EDITORIAL: Reagan’s re-election

The outcome was not in doubt at any stage. Reagan’s re-election was assured from the very start. Not only was he the incumbent of that great office, his record had been pretty impressive in the eyes of a vast majority of the American people. The economy had done well in four essential aspects. While the rates of inflation and taxes were down, production and employment were up. Mr. Reagan also represented the new mood among the youth who unlike in the past, now emphasize the impor­tance of traditional values such as hard work and self-reliance. And he had managed to restore the American peoples’ self-respect and pride in their country. Under him they ceased thinking of the United States as a flabby giant who could be pushed around. The more discern­ing Americans entertained certain anxieties. They feared that the enormous trade and budget deficits and high interest rates would cumulatively lead to another reces­sion and that the new nuclear arms race with the Soviet Union would aggravate the danger of a holocaust. But these dangers lay in the future and did not bother the white voter. The blacks and the ethnics, with the excep­tion of the Irish and Polish Americans who have done well in recent times, were for the Democratic candidate, Mr. Mondale, but that could not possibly become a win­ning alliance.

Regardless of the outcome, however, the election once again focuses attention on certain basic issues. As always the process has been extremely costly, cum­bersome and time-consuming; it has lasted almost a whole year and all but paralyzed the administration in that period. As often before, it has been more a test of the contestants’ physical stamina and manipulative skills than of their capacity to address themselves to the tasks which go (or more appropriately should go) with the most awesome office in the world. And, as in the last two and a half decades, television has seen to it that the image matters more than the substance. Not for nothing has there been so much talk of pre-packaging the Presi­dent. Not for nothing do so many people regard and call the TV set the idiot box.

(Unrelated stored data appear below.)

HfZr4N5 [I4/m], +3.6% biaxial strain in the (100) plane
functional: revPBE
volume: 12.9 Å³/atom

hexagonal zirconium tungsten sulfide ZrWS₄ [P-6m2, No. 187]
functional: PBE+D3(BJ)
density: 5.786 g/cm³
mean distance to the nearest neighbour: 2.484 Å
lattice constant a: 3.329 Å
lattice constant c: 12.06 Å
mean distance from the W site to its 6 nearest neighbours: 2.447 Å

antifluorite rubidium sulphide [Fm-3m, No. 225]
functional: DFT (PBE)
theoretical band gap: 1.96 eV

Pb5S4Se [I4/mmm]
functional: r2SCAN meta-GGA
theoretical smallest direct gap: 0.623 eV

orthorhombic TiGeO₄ [Cmmm, No. 65], using the SnGeO₄ cell parameters
functional: PET-OMat-S+D3(BJ) (machine-learned potential)
bulk modulus: 140 GPa

rhombohedral CuAlAsI [R3m, No. 160]
functional: r2SCAN+D3(BJ)
density of states within about 0.2 eV of the Fermi level: 0.329 states/eV per atom
mean Fermi velocity: 7.543 10⁵ m/s

In3GaN3As [P3m1]
functional: r2SCAN meta-GGA
lowest optical phonon at the zone centre (negative if imaginary): 35.29 cm⁻¹

trigonal NbSi₃C₄ [P3m1, No. 156]
functional: r2SCAN meta-GGA
density of states within about 0.2 eV of the Fermi level: 0.297 states/eV per atom

Sn3GeO8 [P2/m]
functional: DFT-LDA
theoretical smallest direct gap: 0.497 eV

hexagonal CaCu₅ intermetallic [P6/mmm, No. 191]
functional: DFT (PBEsol)
density of states within about 0.2 eV of the Fermi level: 0.429 states/eV per atom

orthorhombic cobalt palladium indium antimonide Co₃Pd₃In₂Sb₂ [Pmm2, No. 25]
functional: PET-OMat-S (machine-learned potential)
formation energy: -0.11 eV/atom

rhombohedral ordered Cd₀.₂₅Zn₀.₇₅S₀.₇₅Se₀.₂₅ [R3m, No. 160], +3% (0001) biaxial strain, out-of-plane dimension fixed
functional: DFT (PBEsol)
theoretical smallest direct gap: 1.131 eV

TiPdSi2 [Pmn21]
functional: TPSS
density of states within about 0.2 eV of the Fermi level: 0.424 states/eV per atom

trigonal titanium(IV) sulfide [P-3m1, No. 164], uniaxial [11-20] strain of +2.25%, laterally clamped
functional: DFT-LDA
mean Fermi velocity: 3.292 10⁵ m/s
energy relative to the unstrained cell: 4.389 meV/atom
uniaxial stress, positive in tension: 3.550 GPa

hexagonal gold indium oxide AuInO₂ [P6₃/mmc, No. 194]
functional: DFT (PBE)
theoretical band gap: 0.00 eV

monoclinic Fe₃Co₂Pt intermetallic [P2/m, No. 10], ε_biax = -0.75% in the (001) plane
functional: DFT (PBE)
density of states within about 0.2 eV of the Fermi level: 0.756 states/eV per atom
spin polarisation near the Fermi level: -53.44 %
largest spin moment on one atom: 2.731 μB
energy relative to the unstrained cell: 1.550 meV/atom
mean in-plane stress, positive in tension: -2.612 GPa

Not only the American electoral system but the administrative system as well has once again come in for a great deal of criticism both at home and abroad. Imagine a host of senior officials, not just cabinet members, coming in with a President, often with no experience of government or diplomacy or whatever task is assigned to them, and going out with him, often collecting official papers as if to wipe the slate clean. Also imagine no­vices who happened to get on to the right gravy train at the right time managing not only the affairs of the most powerful country ever in the world but also presiding over the destiny of humankind. No, the problem is not limited to the election of a playboy, or a megalomaniac, or a paranoid, or a self-righteous bungler, or a ham actor to the Presidency; it extends to the way the United States is governed. The system, most experts, Americans as well as Europeans, are convinced, is antiquated if it was ever appropriate to the requirements of a great nation.

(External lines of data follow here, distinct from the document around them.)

At the r2SCAN level, the (001) facet of tetragonal SrMnRuAs$_2$ [I-4m2] (terminated by a half layer of Sr, with As beneath) shows a specific surface energy of 0.76 J m⁻².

Q: What does hybrid DFT (HSE06) give for Li3PTe4 (I-43m) (remark: doubtful: it includes the strain energy of another functional's geometry)?
A: The energy of formation is -0.5 eV per atom.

Calculated properties

- Mn4SnSb3 [P-6m2], spins up-up-down: mBEEF magnetic moment per atom 0.54 μB/atom
- CsCl-type PuSb: r²SCAN formation enthalpy -0.88 eV atom⁻¹; vs lab value: PuSb (Fm-3m): formation enthalpy -150 kJ/mol, or -0.77732 eV/atom (298 K)
- NiS2O7 [P-1]: PBEsol+DMFT largest screened d-shell local moment in the paramagnetic phase 1.872 μB, largest instantaneous d-shell magnetic moment 1.907 μB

The Americans are stuck with the system. They are welcome to be stuck with it. But America affects us all as no other country. Washington has not succeeded in establishing a Pax Americana in the imperial sense. But a Pax Americana of a different, perhaps subtler, kind does exist. The United States commands the most powerful military machine in the world. Perhaps even more sig­nificantly, on it depends the health or ill-health of other economies, including those of industrial giants such as Japan, West Germany and indeed the Soviet Union. The relationship is not of equality. The West German chancellor, the French president and the British prime minister resent that their countries are being beggared by the flight of capital into the United States on account of its high interest rates. But there is precious little they can do about it.  They can either grin and bear or scowl and bear, but bear they have to.

No, the American Century has not turned out to be as brief as many of us thought in the seventies. It did not end in ignominy – in the jungles of Vietnam – in the late sixties. It continues. The United State has made a spectacular comeback and again it sees itself as the world’s gendarme. President Reagan represents that mood.